THE AUTOMOBILE IS one of the most durable products on the market today. It is also one of the most recycled. With more vehicles being sold each year, making a vehicle recyclable is crucial in terms of raw materials savings and reduced resource consumption. Toyota is working to make vehicles easier to recycle by phasing out our use of certain substances of concern (SOCs) in parts and accessories. Our SOC policies support Toyota's worldwide commitment to producing easy-to-recycle vehicles and phasing out SOCs, called The Toyota Recycle Vision. For more information on The Toyota Recycle Vision, please visit www.toyota.co.jp/en/environment/recycle.
In North America, our SOC work focuses on the phaseout of four heavy metals — mercury, cadmium, lead and hexavalent chrome. In addition, Toyota is working to reduce VOCs in the automobile cabin that may have health effects. Our SOC strategy requires that we work across functions and across countries. This strategy is being implemented globally and requires constant communication between different regions and countries. Within North America, we share issues and information in a cross-functional working group.
In 2004, Toyota made a voluntary commitment to minimize SOCs. Our North American SOC strategy involves partnerships with thousands of domestic and foreign suppliers to identify components that contain SOCs and to develop a timetable to phase them out. We have a system in place to ensure that all parts meet the SOC limits in Toyota's global technical standard. We have successfully reduced SOCs in North America to de minimis levels as outlined in the European Union Directive on End-of-Life Vehicles. (Target 9.1)
Supplier tracking and verification of SOC content is done through the International Material Data System (IMDS), facilitated in North America by the Auto Industry Action Group. (Target 9.2) All suppliers input into this system the percentage of SOCs contained in parts. Toyota has developed a separate interface for its design staff that automatically calculates whether the SOC content is at, above or below the threshold.

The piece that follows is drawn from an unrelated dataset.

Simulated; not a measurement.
{"formula": "CsPb2CrBr8", "space_group": "P-1", "property": "orbital make-up of the electronic states", "method": {"name": "r²SCAN+U+rVV10 (U = 1 eV on Cr), with Löwdin's projections of the states", "program": "our DFT code", "known_error": "In our tests on eleven compounds of Cr to Ni, VASP's U, which acts on other orbitals than our DFT code's, gave the d states 1 to 9 points more of the valence edge, in one made the lowest empty state another band's, and moved the d states' centre up by up to 0.4 eV and the anion's p down by up to 0.6 in the five where those were compared, while another choice of orbitals often changes a share by 10 to 60% of itself."}, "notes": ["Our DFT code projects the states on free atoms' orbitals, made orthogonal by Löwdin's method, and our own script averages over energy, so counts and shares are approximate.", "A shell's centre is the mean energy of the middle 80% of its filled states, over all its element's atoms, and its marks are the means around their 10% and 90% points. Its count includes its share of the bonds, so a formally empty shell has one too.", "Energies are from the valence-band top, and states are counted down to −17 eV. A shell may have gaps between its marks, so its centre is a mean and needn't be a level. Weight in a distant band can pull a mark far out, and the centre too.", "The U lowers the filled states of the shell that it acts on and raises the empty ones, so these figures depend on its size.", "The shares of the highest filled and the lowest empty state are means over any states that are degenerate with them. Those within 0.3 eV can differ, since a flatter band nearby can outweigh that state.", "The rest of the states lies in shells that aren't named, such as most elements' outer s, or in no orbital, as between the atoms. Most metals' empty p shells aren't projected on, so their neighbours' counts and shares take in part of that weight.", "The empty d shell of Cs isn't projected on, so the other atoms' shares take in part of that weight.", "These states are calculated without spin–orbit coupling, which would split Br 4p, Cs 5p and Pb 6p.", "The remaining notes are on the crystal's structure and ground state.", "In our tests on five chlorides and bromides, the gap in r²SCAN with a U was up to 1.5 eV too narrow.", "r²SCAN+U+rVV10 can choose the wrong magnetic order, or give one to a crystal that really has none."], "values": {"filled_shells": {"Cs 5p": {"electrons_per_atom": 6.0, "centre_eV": -6.8, "lower_mark_eV": -6.9, "upper_mark_eV": -6.7}, "Pb 6s": {"electrons_per_atom": 2.0, "centre_eV": -6.43, "lower_mark_eV": -7.5, "upper_mark_eV": -0.8}, "Pb 6p": {"electrons_per_atom": 1.4, "centre_eV": null, "lower_mark_eV": null, "upper_mark_eV": -1.2}, "Cr 3d": {"electrons_per_atom": 4.5, "centre_eV": -2.22, "lower_mark_eV": -4.0, "upper_mark_eV": -0.8}, "Br 4p": {"electrons_per_atom": 5.4, "centre_eV": -1.66, "lower_mark_eV": -3.3, "upper_mark_eV": -0.5}}, "shares_within_0.3_eV_of_the_valence_band_top_percent": {"Br 4p": 83, "Pb 6s": 12, "Cr 3d": 3, "Pb 6p": 1, "the rest": 1}, "shares_within_0.3_eV_of_the_conduction_band_bottom_percent": {"Cr 3d": 56, "Br 4p": 39, "Pb 6p": 1, "the rest": 5}, "shares_of_the_highest_filled_state_percent": {"Br 4p": 84, "Pb 6s": 13, "Cr 3d": 1, "Pb 6p": 1, "the rest": 1}, "shares_of_the_lowest_empty_state_percent": {"Cr 3d": 58, "Br 4p": 37, "the rest": 5}}, "structure": {"cell": {"a": 7.05, "b": 7.022, "c": 8.413, "alpha": 71.96, "beta": 91.63, "gamma": 91.91}, "sites": [["Cs", "1a", 0, 0, 0], ["Pb", "2i", 0.4589, 0.4838, 0.2641], ["Cr", "1g", 0, 0.5, 0.5], ["Br", "2i", 0.0306, 0.4443, 0.2186], ["Br", "2i", 0.2524, 0.7734, 0.4222], ["Br", "2i", 0.2458, 0.2401, 0.6167], ["Br", "2i", 0.4811, 0.7849, 0.9377]], "relaxed_in": "r²SCAN+U+rVV10 (U = 1 eV on Cr)", "starting_structure": "a calculated one from the Alexandria database"}, "ground_state": {"method": "r²SCAN+U+rVV10", "program": "our DFT code", "energy_above_hull_meV_per_atom": 22, "magnetic_order": "antiferromagnetic"}, "notes_on_the_results": {"notes": ["Part of Pb 6p lies far down, among the s bands, which pull its lower mark down to −13.9 eV, and can pull its centre too, which comes out at −3.63 eV, so neither is given as a value.", "The highest energy at which Cs 5p holds most of the states is −6.68 eV, and the next band begins 2.55 eV above that."]}, "run_times": {"this_property": ["Our DFT code, r²SCAN+U+rVV10 single point with density of states (24 atoms, 36 k-points, 252-point k-mesh for the density of states, spin-polarised): 2.3 min on 16 vCPUs (Intel Xeon)."]}}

We recently eliminated hexavalent chrome from radiator grills and decorative chrome plating on all of Toyota's vehicles, and from the corrosion prevention that coats our bolts. These bolts were imported in the past, but went into production at North American assembly plants at the end of 2007. Lead has also been eliminated from wheel weights, and lead-free wheel weights are now used at all North American manufacturing plants and vehicle distribution centers. Additional SOCs will be identified in the future. (Target 9.3)
Toyota has been researching methods to reduce volatile organic compounds (VOCs) in vehicle cabin interiors. VOCs such as aldehydes cause the “new car smell” and may have health effects, including nose and throat irritation. There are no regulations or standards in North America; however, our parent company in Japan is meeting voluntary standards set by the Japan Automobile Manufacturers Association (JAMA), and has asked Toyota in North America to be in compliance with these standards by 2011.
Toyota North America is developing low VOC technologies that will ensure our compliance with the JAMA standards by 2011. (Target 9.4) We worked with our material suppliers to reduce aldehydes by developing a grade of polyacetal that reduces formaldehyde emissions by 80%. In addition, Toyota has been developing new tape systems to reduce toluene emissions. Several interior parts use tape as a secondary attachment method for sealing and to reduce unusual interior noise. Examples of these applications are ethylene propylene polymet seals used under the instrument panel and felt tape used for noise vibration and harshness (NVH) purposes. The new technology reduces the level of toluene emitted by more than 90%.
Over the next three years, one of the biggest challenges we face in meeting our action plan targets is to identify and manage additional SOCs, particularly as the European Community's REACH (Registration, Evaluation, Authorization and Restriction of Chemical substances) legislation and other chemical regulations come into force.